- [Assignment]: According to the exchange about language inheritance in LyX, what plays the role of inherit_language in LyX as it is in CVS?

- [Extract]:
☆ ☆ ☆ ☆ ☆ ☆ ☆
Martin Vermeer wrote:

On Tue, 2006-01-31 at 09:09 +0100, Helge Hafting wrote:
Martin Vermeer wrote:

...

Martin> A more serious problem: we do not have an inherit_language. I
Martin> think we should. In LyX as it is in CVS, default_language
Martin> plays this role. With the proposed patch, the role is taken
Martin> over by the buffer language, which is better, but in a way
Martin> just as inappropriate. The roles of buffer language and
Martin> "no-defined-language flag" are mixed up.

Dekel Tsur has always fought against an inherit_language value, on the
ground that a text does have a language and is not supposed to inherit
anything when you do some cut-and-paste. I can see some value in the
argument, but it causes many problems.
Hmmm, if we accept this argument, we could argue that, contrary to font
attributes, inset text should _never_ inherit its language from the
surrounding inset. A _text_ has a language -- the language given to it
by its author -- but an _inset_ has not. But text inside an inset again
has a language -- the one the author chose.

Also my earlier argument that you want to be able to select a piece of
text, insets and all, and change its font attributes, may apply to
italic, bold, etc., *but not language*.

No no no.  You're correct in that text has a language of its own, so
one inset pasted into another should *not* suddenly inherit a
different language.

But we definitely want to select an amount of text (possibly with
lots of structure and nested insets) and change the language on all of it.

Think of it.  The author writes a document with chapters in
different languages. (Multi-lingual manual perhaps.)  Then the
spellcheck fails, and the author realize he/she forgot to set correct
language in the last chapter.  The logical solution then, is to select the
entire chapter and do a blanket change of language.

(Think of accidentally changing
Hebrew to French in a collapsed inset. Italicizing isn't remotely as
disastrous, having to do with appearance rather than identity.)


Accidents are what "undo" is for.

If you notice in time (inside a collapsed inset?)

Think of deliberately changing it
because it was written wrong initially. If there are some collapsed footnotes
in the selection, then they are likely in the same language as the rest.

And when inserting a new inset in the middle of something, then
the new inset is likely in the same language as the surroundings.
So don't revert to document language all the time.

OK... can be done. But the price is, that lyx 1.3 documents will not
always be loaded and rendered faithfully.
☆ ☆ ☆ ☆ ☆ ☆ ☆
- [Recorded information]:

According to ML-RPBE, the (111) surface of PdCu3 in Pm-3m has a RPBE adsorption energy of N of 1.36 eV.
At the ML-RPBE level, the (100) surface of Nb4TlIn9SeS20 in Pbcm shows a RPBE adsorption energy of H of -0.01 eV.
According to ML-DFT (r2SCAN), the (11-21) surface of Sc18Al7N12 in #189 has a hydrogen adsorption energy calculated with the r²SCAN functional of -1.13 eV.
At the ML model of the study of adsorption in HSE06+D4 (starting from r2SCAN+rVV10's structures) level, the (10-11) surface of Ti2GeO6 in #162 shows a HSE06-D4 Ead of S of 0.91 eV.
At the ML model of the study of adsorption in HSE06 (starting from r2SCAN+rVV10's structures) level, the (100) surface of spinel CuCr2Te4 shows an E_ads(H) from HSE06 of 0.04 eV.
At the ML-RPBE level, the (0001) surface of PbCoTe in #156 shows a RPBE adsorption energy of H of 0.25 eV.
At the ML-RPBE level, the (120) surface of ordered Hf0.5Ti0.5Si in #31 shows an energy of adsorption of CH3 (GGA-RPBE) of 0.49 eV.
According to ML-RPBE, the (20-1) surface of CeMnCu in #12 has an energy of adsorption of CO (GGA-RPBE) of -1.48 eV.
According to ML-RPBE, the (10-10) surface of ScAlV4GeC in #194 has an energy of adsorption of CO (GGA-RPBE) of -1.71 eV.
According to ML-RPBE, the (0001) surface of Ni3Sb in P63/mmc has a RPBE adsorption energy of O of 0.57 eV.
At the ML-RPBE level, the (110) surface of YPd2Ge in #225 shows an energy of adsorption of CO (GGA-RPBE) of -1.08 eV.
According to ML-RPBE, the (10-14) surface of TiScO2 in #166 has a RPBE adsorption energy of H of -0.37 eV.
According to ML-RPBE, the (001) surface of Ni7SnSb2 in #139 has a RPBE adsorption energy of H of -0.28 eV.
At the ML-RPBE level, the (001) surface of Zr4NbZn5 in #123 shows a RPBE adsorption energy of O of -2.42 eV.
At the ML model of the study of adsorption in HSE06 (starting from r2SCAN's structures) level, the (0001) surface of V2Mo6Cr in #164 shows a CO adsorption energy (HSE06) of -2.27 eV.
According to ML-DFT (r2SCAN), the (100) surface of ErNbN2 in Pnma has a hydrogen adsorption energy calculated with the r²SCAN functional of -0.99 eV.
According to ML-DFT (r2SCAN), the (0001) surface of SnIr3 in #194 has a H2O adsorption energy (r2SCAN) of -0.43 eV.
According to ML-RPBE, the (011) surface of Zr2Ni2Pd in #71 has a RPBE adsorption energy of S of -2.82 eV.
According to ML-DFT (r2SCAN), the (100) surface of Sc3Co2Mg in #123 has a NH3 adsorption energy (r2SCAN) of -1.08 eV.
According to ML-RPBE, the (110) surface of CdBiPN in P4/m has an energy of adsorption of CO (GGA-RPBE) of -0.32 eV.
According to ML-RPBE, the (110) surface of Zr4Pt2N in #227 has a RPBE adsorption energy of N of -2.27 eV.
According to an ML model of the study of adsorption in HSE06 (starting from r2SCAN's structures), the (001) surface of Mn2FeRh4Sn in #59 has a CO adsorption energy (HSE06) of -1.74 eV.
According to an ML model of the study of adsorption in HSE06 (starting from r2SCAN's structures), the (111) surface of NiNZn2 in #123 has a CH3 adsorption energy (HSE06) of 0.40 eV.
At the ML-RPBE level, the (100) surface of NaLuPt6Al2B2 in #36 shows a RPBE adsorption energy of C of 3.29 eV.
Learned estimates of DFT results for real and hypothetical materials (not first-principles results):

With ML-r2SCAN meta-GGA, we obtain for Y3Cu4Al2 (Amm2) an α<sub>s</sub> (opaque sample) of 40.2 %.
☆ ☆ ☆ ☆ ☆ ☆ ☆
- [Task response]: default_language